Interpreting Historical Sequences Using Economic Models by Paul Hallwood

Interpreting Historical Sequences Using Economic Models by Paul Hallwood

Author:Paul Hallwood
Language: eng
Format: epub
ISBN: 9783030538545
Publisher: Springer International Publishing


3.2 Clash of Civilizations

The main similarity between Fukuyama’s ‘end of history’ and Huntington’s (1993) ‘clash of civilizations’ is that the significant variable in both models is economic rent as measured by willingness to pay for some cultural or political values. But, it might be noted, in neither approach are other significant variables relevant to historical sequences included—specifically dispute and persuasion costs, time preferences and how many years forward looking are the potential combatants.
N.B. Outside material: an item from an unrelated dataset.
DFT results

[r²SCAN+rVV10] Pm-3m ScPd3(100) on Pnma CaSnO3(010): shortest distance across the interface = 2.02 Å, interface dipole = 0.243 eV
[r²SCAN+rVV10] PbS (100) covered by AlInAs₂ (100) [zincblende (110)], fit 4: interface separation energy = 0.444 J/m^2, shortest distance across the interface = 2.30 Å, interface dipole = 1.07 eV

The main difference between these two models is that in the ‘end of history’ view countries around the world come to value the same thing—the mutual regard promoted by liberal democracy; while in the ‘clash of civilizations’ cultural differences persist and these might prevent the spread of liberal democracy around the globe. According to Huntington (1993), ‘a civilization is the highest cultural grouping of people and the broadest level of cultural identity’ (p. 24). He identified nine main civilizations that span the globe—Western, Orthodox Christian, Islamic, Buddhist, Hindu, African, Latin American, Sinic, and Japanese. It is these cultural differences that were seen by Huntington as promoting international rivalries.

Take the case of Chinese hegemony in East Asia which Huntington foresaw in the early-1990s as a likely historical development: countries such as South Korea and Japan would come to accept this so giving up their support for US leadership in the region. In terms of Fig. 1 assume that China is country X and South Korea is country B. As of 2020 they reside in the southwest box of Fig. 1 with X not threatening B’s independence while B (South Korea) wishes to remain independent of X. However, with the rise of China’s political, economic and military powers, X (China) comes to want to incorporate B (South Korea) into its sphere of influence (the sign of E(NER)X turning from negative to positive), and B, seeing the rise of X comes to choose not to resist incorporation into X’s sphere of influence. The latter would be especially so if the USA gave up its already weakening hegemony in East Asia. Thus, for country B, E(NER)B turns from positive to negative implying that it will not resist X’s hegemony and the system in East Asia moves from the southwest to the northeast box.

Huntington (1993) also identified ‘cleft’ countries that were and are home for peoples of different cultures. Many of these are found in sub-Saharan Africa that combine Islamic and non-Islamic cultures. It is, of course, in countries such as these where civil war can and does breakout between the peoples of the different cultures, an analysis of which was offered in Chapter 3.